/pyrailgun

Simple And Easy Python Crawl Framework,简单实用高效的python网页抓取模块

Primary LanguagePython

How To Use?

testsite.yaml

action: main
name: "vc动漫"
subaction:
- action: fetcher
  url: http://www.verycd.com/base/cartoon/page${1,1}${0,9}
  subaction:
  - action: parser
    rule: .entry_cover_list li
    subaction:
    - action: shell
      group: default
      subaction:
        - {action: parser, rule: '.entry_cover .cover_img', setField: img}
        - {action: parser, rule: 'a', pos: 0, attr: href, setField: src}
        - {action: parser, strip: 'true', rule: '.entry_cover .score', setField: score}
        - {action: parser, rule: '.bio a', setField: dest}
        - action: fetcher
          url: http://www.verycd.com${#src}
          subaction:
          - {action: parser,strip: 'true', rule: '#contents_more', setField: description}

then in your script

from railgun import RailGun

railgun = RailGun()
railgun.setTask(file("testsite.yaml"));
railgun.fire();
nodes = railgun.getShells('default')
print nodes

then you can get all the nodes in a list [{img:xxx,src:xxx,score:xxx,dest:xxx,description:xxx},{img:xxx,src:xxx,score:xxx,dest:xxx,description:xxx}]

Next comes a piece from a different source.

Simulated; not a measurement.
{"formula": "Ni5Al", "space_group": "P-62m", "property": "Bader charges", "method": {"name": "r²SCAN, with Bader's analysis of the density", "program": "our DFT code", "known_error": "In our tests on over 100 crystals, our DFT code's and VASP's mean charges of an element differed by 0.01 e in the median, and by about 0.3 e at most, in perchlorates, where our DFT code's match a calculation with all the electrons."}, "notes": ["Sites are numbered by element in the order of the structure's list, and are given only where an element's atoms differ by 0.05 e or more.", "A Bader charge is not an oxidation state: in a salt it's usually smaller, and in an alloy it also counts how the atoms share the space.", "Our own script averages the atoms' charges, and gives any maximum of the density on a bond between two like atoms of a non-metal or metalloid to those atoms.", "Electrons between the atoms, as in an electride, count as an atom's unless the density has a maximum there.", "The remaining notes are on the crystal's structure and ground state.", "r²SCAN can give a metal moments that are too large, or that the real one lacks, and can choose the wrong order."], "caution": "The crystal's structure or ground state is in some doubt; see the notes after the results.", "structure": {"cell": {"a": 4.313, "c": 4.034}, "sites": [["Ni", "2c", "1/3", "2/3", 0], ["Ni", "3g", 0.3427, 0, 0.5], ["Al", "1a", 0, 0, 0]], "relaxed_in": "r²SCAN", "starting_structure": "a calculated one from the Alexandria database"}, "values": {"mean_charges_e": {"Ni": -0.41, "Al": 2.03}, "charges_of_unlike_sites_e": {"Ni1": -0.53, "Ni2": -0.32}, "mean_basin_volumes_Å3": {"Ni": 12.0, "Al": 5.0}}, "ground_state": {"method": "r²SCAN", "program": "our DFT code", "energy_above_hull_meV_per_atom": 57, "magnetic_order": "ferromagnetic"}, "notes_on_the_results": {"notes": ["The remaining notes are on the crystal's structure and ground state.", "Another structure of this formula, one from Alexandria in space group Cmmm, lies 40 meV per atom below the crystal."]}, "run_times": {"this_property": ["Our DFT code, r²SCAN single point with Bader charges (6 atoms, 12×12×12 k-mesh, spin-polarised): 2.5 min on 4 vCPUs (Intel Xeon)."]}}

怎么使用? 首先你需要创建一个对应站点的规则文件 比如testsite.yaml

action: main
name: "vc动漫"
subaction:
- action: fetcher
  url: http://www.verycd.com/base/cartoon/page${1,1}${0,9}
  subaction:
  - action: parser
    rule: .entry_cover_list li
    subaction:
    - action: shell
      group: default
      subaction:
        - {action: parser, rule: '.entry_cover .cover_img', setField: img}
        - {action: parser, rule: 'a', pos: 0, attr: href, setField: src}
        - {action: parser, strip: 'true', rule: '.entry_cover .score', setField: score}
        - {action: parser, rule: '.bio a', setField: dest}
        - action: fetcher
          url: http://www.verycd.com${#src}
          subaction:
          - {action: parser,strip: 'true', rule: '#contents_more', setField: description}

然后在代码里面把它作为一个任务加入到railgun

from railgun import RailGun

railgun = RailGun()
railgun.setTask(file("testsite.yaml"));
railgun.fire();
nodes = railgun.getShells('default')
print nodes

然后你就可以得到一个包含了所有解析后数据的节点列表 [{img:xxx,src:xxx,score:xxx,dest:xxx,description:xxx},{img:xxx,src:xxx,score:xxx,dest:xxx,description:xxx}]

Version 0.14 支持json格式了!